On Tuesday morning, dozens of Migrant Justice supporters gathered outside the Chittenden County Sheriff’s Office in South Burlington, Vt.
The protest comes on the heels of a traffic stop last month that resulted in a migrant farmworker being held at an Immigration and Customs Enforcement facility.
A sheriff’s deputy pulled over Juan Ulloa, 21, for going 80 mph in a 55-mph zone on Interstate 89.
Through a translator, Ulloa told the crowd that Deputy Jeffery Turner asked him for ID, and when Ulloa didn’t have it, the deputy asked the passengers in the car, including Ulloa’s cousin Luis.
“And I don’t think he had any reason to do that because it was me who was driving,” Ulloa said. “I was the one who was responsible.”

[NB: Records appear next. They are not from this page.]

Simulation summary

transition-state theory on optB88-vdW//r²SCAN+rVV10 run on Si(100)-(2×1):H with one H per dimer atom, reaction Si-H* + Ru(PhEt)(Et-chd) → Si-Ru(PhEt)(Et-chd·H)* (Ru(PhEt)(Et-chd) = (1-ethyl-1,4-cyclohexadiene)(ethylbenzene)ruthenium), at a gas pressure of 10 Pa, in a 1.18 nm² simulation cell (remark: r2SCAN+rVV10 missed its lab check on sticking probabilities; a lower path may exist; crowded by its periodic images; the product can fall back, so it assumes a further step that takes 1 s; with estimated vibrations) finished: log10 of the net rate per site in s⁻¹ at 150 °C, ignoring competing reactions = -11.2, log10 of the net rate per site in s⁻¹ at 250 °C, ignoring competing reactions = -9.8, log10 of the net rate per site in s⁻¹ at 350 °C, ignoring competing reactions = -9.3, log10 of the net rate per site in s⁻¹ at 450 °C, ignoring competing reactions = -10.2
transition-state theory on r²SCAN+rVV10 run on clean ruthenium (0001) surface, reaction [C6H17N2Si]* + Ru(PhEt)(Et-chd) → [C6H17N2Si]Ru(PhEt)* + Et-chd (Ru(PhEt)(Et-chd) = (1-ethyl-1,4-cyclohexadiene)(ethylbenzene)ruthenium) at a full inhibitor layer of bis(dimethylamino)dimethylsilane (bound by SiMe2(NMe2)2 → SiC6H17N2* + ½ H2; 1.9 per nm²), at a gas pressure of 10 Pa, in a 1.57 nm² simulation cell (remark: not checked against measurements; from a constrained structure, not a true saddle; the separated products may be too high; with estimated vibrations) finished: log10 of the net rate per site in s⁻¹ at 150 °C, ignoring competing reactions = -25.4, log10 of the net rate per site in s⁻¹ at 250 °C, ignoring competing reactions = -20.6, log10 of the net rate per site in s⁻¹ at 350 °C, ignoring competing reactions = -17.3
transition-state theory on ωB97M-V//r²SCAN+rVV10 run on a-Al2O3 with an OH site density of 7.2 sites/nm², reaction C3H9OSi* + H* → C3H10OSi at a full inhibitor layer of chlorotrimethylsilane (bound by SiMe3Cl + H* → SiC3H9* + HCl; 2.7 per nm²), A = 1.11 nm² per cell (remark: r2SCAN+rVV10 missed its lab check on layers' densities and losses; one patch of a glass that a learned potential made; the slab has a lower form) finished: log10 of the net rate per site in s⁻¹ at 150 °C, ignoring competing reactions = 2.7, log10 of the net rate per site in s⁻¹ at 250 °C, ignoring competing reactions = 5.8, log10 of the net rate per site in s⁻¹ at 350 °C, ignoring competing reactions = 7.9, log10 of the net rate per site in s⁻¹ at 450 °C, ignoring competing reactions = 9.1
transition-state theory on r²SCAN+rVV10 run on pristine (100) surface of TiN, reaction [C5H7O2]* + Mo(PhEt)2 → [C5H7O2]Mo(PhEt)* + PhEt (Mo(PhEt)2 = bis(ethylbenzene)molybdenum) at a full inhibitor layer of acetylacetone (enol) (bound by Hacac → C5H7O2* + ½ H2; 3.4 per nm²), at a gas pressure of 10 Pa, in a 1.78 nm² simulation cell (remark: not checked against measurements; a higher saddle may lie on the way; from a constrained structure, not a true saddle; the separated products may be too high; with estimated vibrations) finished: log10 of the net rate per site in s⁻¹ at 150 °C, ignoring competing reactions = -44.5, log10 of the net rate per site in s⁻¹ at 250 °C, ignoring competing reactions = -36.3, log10 of the net rate per site in s⁻¹ at 350 °C, ignoring competing reactions = -30.8
transition-state theory on optB88-vdW//r²SCAN+rVV10 run on clean copper (111) surface, reaction Ru(tmm)(CO)3 → Ru(tmm)(CO)2* + CO* (Ru(tmm)(CO)3 = tricarbonyl(trimethylenemethane)ruthenium) at a full inhibitor layer of butanethiol (bound by BuSH → C4H9S* + ½ H2; 6.1 per nm²), less one molecule per cell,, at a gas pressure of 10 Pa, in a 1.48 nm² simulation cell (remark: not checked against measurements; from a constrained structure, not a true saddle; the inhibitors move aside, over an unknown barrier; the product can fall back, so it assumes a further step that takes 1 s; with estimated vibrations) finished: log10 of the net rate per site in s⁻¹ at 150 °C, ignoring competing reactions = -42.7, log10 of the net rate per site in s⁻¹ at 250 °C, ignoring competing reactions = -37.1, log10 of the net rate per site in s⁻¹ at 350 °C, ignoring competing reactions = -33.2
transition-state theory on HSE06-D3(BJ)//r²SCAN+rVV10 run on a-HfO2 with an OH site density of 6.7 sites/nm², reaction O-H* + MoCl5 → O-MoCl4* + HCl, at a gas pressure of 10 Pa, in a 1.19 nm² simulation cell (remark: r2SCAN+rVV10 missed its lab check on sticking probabilities; includes a rearrangement of the surface; one patch of a glass that a learned potential made; other bonds change too; the saddle may be that of another motion; with estimated vibrations) finished: log10 of the net rate per site in s⁻¹ at 150 °C, ignoring competing reactions = 3.6, log10 of the net rate per site in s⁻¹ at 250 °C, ignoring competing reactions = 4.1, log10 of the net rate per site in s⁻¹ at 350 °C, ignoring competing reactions = 4.1, log10 of the net rate per site in s⁻¹ at 450 °C, ignoring competing reactions = 4.1
transition-state theory on rev-vdW-DF2//r²SCAN+rVV10 run on amorphous Si3N4 with 4.3 NH2 and 4.3 NH per 100 Å² of surface, reaction [C4H10O3Si]H* + Hf(NMe2)4 → [C4H10O3Si]Hf(NMe2)3* + HNMe2 (Hf(NMe2)4 = tetrakis(dimethylamido)hafnium) at a full inhibitor layer of butyltrihydroxysilane (bound by Si(nBu)(OH)3 + NH2* → SiC4H11O3* + NH3; 3.4 per nm²), less one molecule per cell,, at a gas pressure of 10 Pa, in a 1.16 nm² simulation cell (remark: not checked against measurements; an unconfirmed saddle; its edge-sharing tetrahedra may be unusually reactive; one patch of a glass that a learned potential made; the reference layer relaxed to a lower form; the separated products may be too high; the slab has a lower form; with estimated vibrations) finished: log10 of the net rate per site in s⁻¹ at 150 °C, ignoring competing reactions = 4.1, log10 of the net rate per site in s⁻¹ at 250 °C, ignoring competing reactions = 3.5, log10 of the net rate per site in s⁻¹ at 350 °C, ignoring competing reactions = 2.1
transition-state theory on r²SCAN+rVV10 run on clean tungsten (110) surface, reaction Mo(NtBu)2(NMe2)2 → Mo(NtBu)(NMe2)2* + NtBu* (Mo(NtBu)2(NMe2)2 = bis(tert-butylimido)bis(dimethylamido)molybdenum) at a full inhibitor layer of butylphosphonic acid (bound by BuPO3H2 → PC4H10O3* + ½ H2; 5.4 per nm²), less one molecule per cell,, at a gas pressure of 10 Pa, in a 1.48 nm² simulation cell (remark: not checked against measurements; a surface atom is drawn up, over an unknown barrier; from a constrained structure, not a true saddle; the final products' energy is unknown; the reference layer relaxed to a lower form; the top may be a constrained point on the way into the layer; with estimated vibrations) finished: log10 of the net rate per site in s⁻¹ at 150 °C, ignoring competing reactions = -113.2, log10 of the net rate per site in s⁻¹ at 250 °C, ignoring competing reactions = -92.8, log10 of the net rate per site in s⁻¹ at 350 °C, ignoring competing reactions = -79.0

Simulation summary

With DFT-LDA, we obtain for SrAl2S4 in #97 (remark: doubtful: it includes the strain energy of another functional's geometry) a formation energy from the elements of -1.6 eV/atom. With DFT (r2SCAN), we obtain for In3TiSn2O6 in #12 a formation energy from the elements of -1.5 eV/atom. Calculations on YTaN2O in #154 with DFT (r2SCAN) (remark: doubtful: it includes the strain energy of another functional's geometry) yield a formation energy from the elements of -2.1 eV/atom. With hybrid DFT (HSE06), we obtain for AgScSe2 in Ama2 (remark: doubtful: it includes the strain energy of another functional's geometry) a formation energy from the elements of -1.1 eV/atom. With DFT (PBEsol), we obtain for LiRuSe3 in #148 a formation energy from the elements of -0.4 eV/atom. With DFT (PBEsol), we obtain for Y3In4Al2 in #12 a formation energy from the elements of -0.5 eV/atom. With hybrid DFT (HSE06), we obtain for Au3InSb2 in #63 (remark: doubtful: it includes the strain energy of another functional's geometry) a formation energy from the elements of -0.1 eV/atom. With RPA@r2SCAN, we obtain for InBN2 in #160 a formation energy from the elements of 0.1 eV/atom. With RPA@PBEsol, we obtain for FePt5 in Cmmm (spins ferromagnetic) (remark: doubtful: it includes the strain energy of another functional's geometry) a formation energy from the elements of -0.2 eV/atom. With hybrid DFT (HSE06), we obtain for LuAsO4 in #88 a formation energy from the elements of -2.5 eV/atom. With WC, we obtain for AuAgCu2In in #160 (remark: doubtful: it includes the strain energy of another functional's geometry) a formation energy from the elements of 0.1 eV/atom. With DFT (PBEsol), we obtain for Ta2NbB4 in Immm a formation energy from the elements of -0.9 eV/atom. With DFT (r2SCAN), we obtain for Cs2NaVI6 in #164 a formation energy from the elements of -1.4 eV/atom. Calculations on CdB2O4 in #87 with hybrid DFT (HSE06) yield a formation energy from the elements of -2.1 eV/atom. With SCAN, we obtain for CdAlF5 in Immm (remark: doubtful: it includes the strain energy of another functional's geometry) a formation energy from the elements of -3.3 eV/atom. Calculations on Sr2BiPO6 in Cmc21 with hybrid DFT (HSE06) yield a formation energy from the elements of -2.6 eV/atom. With hybrid DFT (HSE06), we obtain for Pd2PtC2 in C2 a formation energy from the elements of 0.8 eV/atom. With SevenNet-0 (machine-learned potential), we obtain for Mn3CoNi4 in #139 (remark: doubtful: it relaxed to a cell whose proportions differ from the given one's by over 8%) a formation energy from the elements of 0.0 eV/atom. Calculations on ordered Sc2Se0.25S1.25Te1.5 in #6 with rev-vdW-DF2 yield a formation energy from the elements of -1.6 eV/atom. With DFT (r2SCAN), we obtain for Rb3SbF6 in R3 a formation energy from the elements of -2.8 eV/atom. Calculations on Pd4Co5Ni in #187 with MACE-MPA-0 (machine-learned potential) yield a formation energy from the elements of 0.1 eV/atom. With SevenNet-0 (machine-learned potential), we obtain for Ag7Au in C2/m a formation energy from the elements of 0.0 eV/atom. Calculations on Ru2Rh3Ag3 in #25 with SevenNet-l3i5 (machine-learned potential) yield a formation energy from the elements of 0.4 eV/atom. With PET-OMAD-S (machine-learned potential), we obtain for PbZn4S3Se2 in C2/m a formation energy from the elements of -0.5 eV/atom. Calculations on Rb2CaBr4 in #139 with PET-OMat-S (machine-learned potential) yield a formation energy from the elements of -2.0 eV/atom. With vdW-DF-cx, we obtain for Ir3Ge4 in #166 (remark: doubtful: it includes the strain energy of another functional's geometry) a formation energy from the elements of -0.1 eV/atom. With PET-OMat-S (machine-learned potential), we obtain for ordered Pb2HgS2.5Se0.5 in #156 a formation energy from the elements of -0.3 eV/atom. With r2SCAN+D3(BJ), we obtain for C16H12N8Te2 in #2 a formation energy from the elements of 0.1 eV/atom. Calculations on Mg2CoSn in #194 with DFT-LDA (remark: doubtful: it includes the strain energy of another functional's geometry) yield a formation energy from the elements of -0.1 eV/atom. Calculations on AgPt2CoAl4 in Cmmm with BLYP (remark: doubtful: it includes the strain energy of another functional's geometry) yield a formation energy from the elements of -0.6 eV/atom. Calculations on TaW3SSe7 in Cm with r2SCAN+D3(BJ) yield a formation energy from the elements of -0.7 eV/atom. Calculations on Nb3Cr2 in I4/mmm with RPA@r2SCAN yield a formation energy from the elements of 0.1 eV/atom.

The sheriff’s department declined on-camera interviews but Sheriff Kevin McLaughlin said in a statement the deputy only did that because he wanted to find out if someone else in the car could drive it instead.
After that, Turner said he had reasonable suspicion that some of the occupants of the car had violated federal law.
So the deputy notified the Border Patrol, and Ulloa was detained.
Migrant Justice, a migrant advocacy group, told WCAX that the fair and impartial policing policy should have prevented that from happening.
“Under the policy, those things aren’t allowed,” said Enrique Balcazar, a Migrant Justice representative. “They can’t detain you for additional time just to let federal immigration officers come and detain you.”
McLaughlin disagrees, saying, “His decision to involve federal authorities is consistent with the provisions of that policy”.
WCAX asked Vermont Attorney General T.J. Donovan what the policy does and doesn’t say.
“the facts seem to be in dispute,” he said.
Donovan said he wants to see the investigation play out, but did note there is nothing that prohibits police from disclosing information to the feds.
However, he said there is one “bright-line” rule, that police don’t get to ask about a person’s legal status.
“Can somebody say, ‘Can anybody else drive here?’ Of course, you can say that. Can you ask where they’re from and get into immigration and citizenship? No, you can’t.”
Migrant Justice says they want to see an investigation into whether the department acted correctly.
“The Chittenden County Sheriff’s Department has destroyed his life. They have cut his dreams short,” Balcazar said.
The Chittenden County Sheriff says the investigation is ongoing.
The case could ultimately go to the Vermont Criminal Justice Training Council for review. If it determines that there was a violation, the deputy could face discipline.